While she was married to Brin—and getting her own company off the ground—Wojcicki recalls ritual slights when accompanying her husband to events including the World Economic Forum in Davos, where the attendees’ color-coded name tags create a notorious caste system of the well-heeled. (Wives “are the on the bottom rung of the Davos ladder,” Anya Schiffrin, a veteran journalist and Columbia University professor who happens to be married to economist Joseph Stiglitz, wrote for Reuters in 2011.)
“I remember specifically how people would just look at your badge and be like, ‘Oh, you’re a partner,’” Wojcicki says. “And then they ignore you.”
She’s not being ignored anymore. Wojcicki’s self-made wealth soared earlier this year, when 23andMe went public by merging with a special purpose acquisition company created by Virgin Group’s Richard Branson. The deal left Wojcicki holding about 99 million publicly-traded shares worth $13.32 each by the end of their first day of trading—putting her stake at more than $1.3 billion. (The company’s share price has since fallen and was $7.54 at the end of Wednesday, shaving the on-paper value of her holdings to about $750 million.)
Wojcicki says she “never” looks at her company’s stock price, but she readily acknowledges the impact that having wealth, first through marriage and now through her own entrepreneurial efforts, has had on her life.
“I feel super, super lucky. I have money—and I absolutely try to use my money to drive change,” she says. “I try to invest in higher-risk companies of people I believe in, or who are doing good things.”

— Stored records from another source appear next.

Relaxed structures from a DFT study of interstitial Au in In2O3 (Ia-3)

They can include metastable forms and reference structures, such as a clean host or a free molecule. Learned potentials proposed many of the starting structures, and made any amorphous part.

A periodic cell (AuIn32O48, charge +4, atomic moments summing to 0.9 μB), relaxed in r2SCAN:
81
Lattice="0 0 -10.1568 0 10.1568 0 10.1568 0 0" pbc="T T T"
In 7.582 7.214 -10.155
O 3.332 1.251 -9.201
O 6.504 3.738 -9.167
O 1.444 6.425 -9.182
O 8.678 8.767 -9.151
Au 1.252 1.147 -8.995
O 9.351 1.319 -8.87
O 6.434 1.015 -8.763
O 0.939 3.714 -8.819
O 6.051 6.487 -8.812
O 4.192 8.723 -8.81
O 3.758 4.062 -8.731
O 8.821 6.025 -8.736
O 1.414 9.009 -8.688
In 5.106 2.568 -7.906
In 10.116 7.544 -7.901
In 2.231 5.075 -7.595
In 7.26 5.098 -7.604
In 7.952 10.149 -7.602
In 3.072 9.926 -7.451
In 10.018 2.745 -7.19
In 5.149 7.568 -7.247
O 1.308 0.972 -6.903
O 3.763 6.024 -6.514
O 6.433 9.205 -6.512
O 4.098 1.386 -6.447
O 6.053 3.656 -6.397
O 8.765 4.21 -6.43
O 0.991 6.456 -6.411
O 9.197 8.755 -6.419
O 8.759 1.387 -6.087
O 1.413 3.693 -6.036
O 6.534 6.42 -6.033
O 3.769 8.725 -5.932
In 5.139 0.001 -5.057
In 10.111 0.01 -5.072
In 2.596 2.244 -5.08
In 5.113 5.1 -5.06
In 2.558 7.226 -5.075
In 7.63 7.955 -5.072
In 7.603 2.913 -5.046
In 0.018 5.096 -5.037
O 1.426 8.835 -4.207
O 6.518 1.354 -4.119
O 3.675 3.758 -4.119
O 8.737 6.425 -4.111
O 1.013 1.407 -3.76
O 3.752 0.984 -3.692
O 9.2 3.658 -3.748
O 4.131 6.513 -3.741
O 6.062 8.715 -3.747
O 6.432 4.118 -3.637
O 1.359 6.056 -3.648
O 8.833 9.208 -3.623
In 0.009 7.589 -2.956
In 5.094 2.559 -2.914
In 2.921 5.117 -2.579
In 7.963 5.104 -2.555
In 2.259 10.091 -2.635
In 7.207 10.149 -2.593
In 10.144 2.575 -2.237
In 5.108 7.6 -2.212
O 8.724 1.041 -1.512
O 1.352 4.117 -1.47
O 4.186 3.709 -1.384
O 6.431 6.045 -1.433
O 1.022 8.709 -1.417
O 3.744 9.184 -1.421
O 5.97 1.414 -1.338
O 9.203 6.556 -1.343
O 8.747 3.75 -0.978
O 3.677 6.399 -0.967
O 6.552 8.818 -0.976
O 1.321 1.339 -0.882
In 9.746 9.792 -0.414
In 7.534 2.264 -0.095
In 2.642 3.107 -0.123
In 5.12 5.099 0.001
In 10.144 5.123 -0.042
In 2.597 7.922 -0.028
In 5.116 10.107 -0.017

According to a Crunchbase analysis for Fortune, Wojcicki has invested in 14 startups with at least one female founder (out of 29 overall investments). That’s by far the most gender-diverse track record among all the founders whose companies went public or sold this year, in deals valued at $1 billion or more, and who have made public investments in other startups. No single male founder in this group has invested in as many female-founded companies as Wojcicki, according to Crunchbase.
This year, at least two other American women joined Wojcicki in crossing the billionaire threshold by selling or taking public their companies, as we report in Fortune’s December/January cover story: Spanx founder Sara Blakely and Bumble founder Whitney Wolfe Herd. All three women are taking steps to reinvest in other female and underrepresented founders, and to try to make their individual wealth milestones make a difference in the larger ecosystem.
“Having been surrounded by money for a while, I have seen that it’s heavily male-dominated,” Wojcicki says. “I think that you have a lot of women out there who have been underdogs for a while, and are going to drive change.”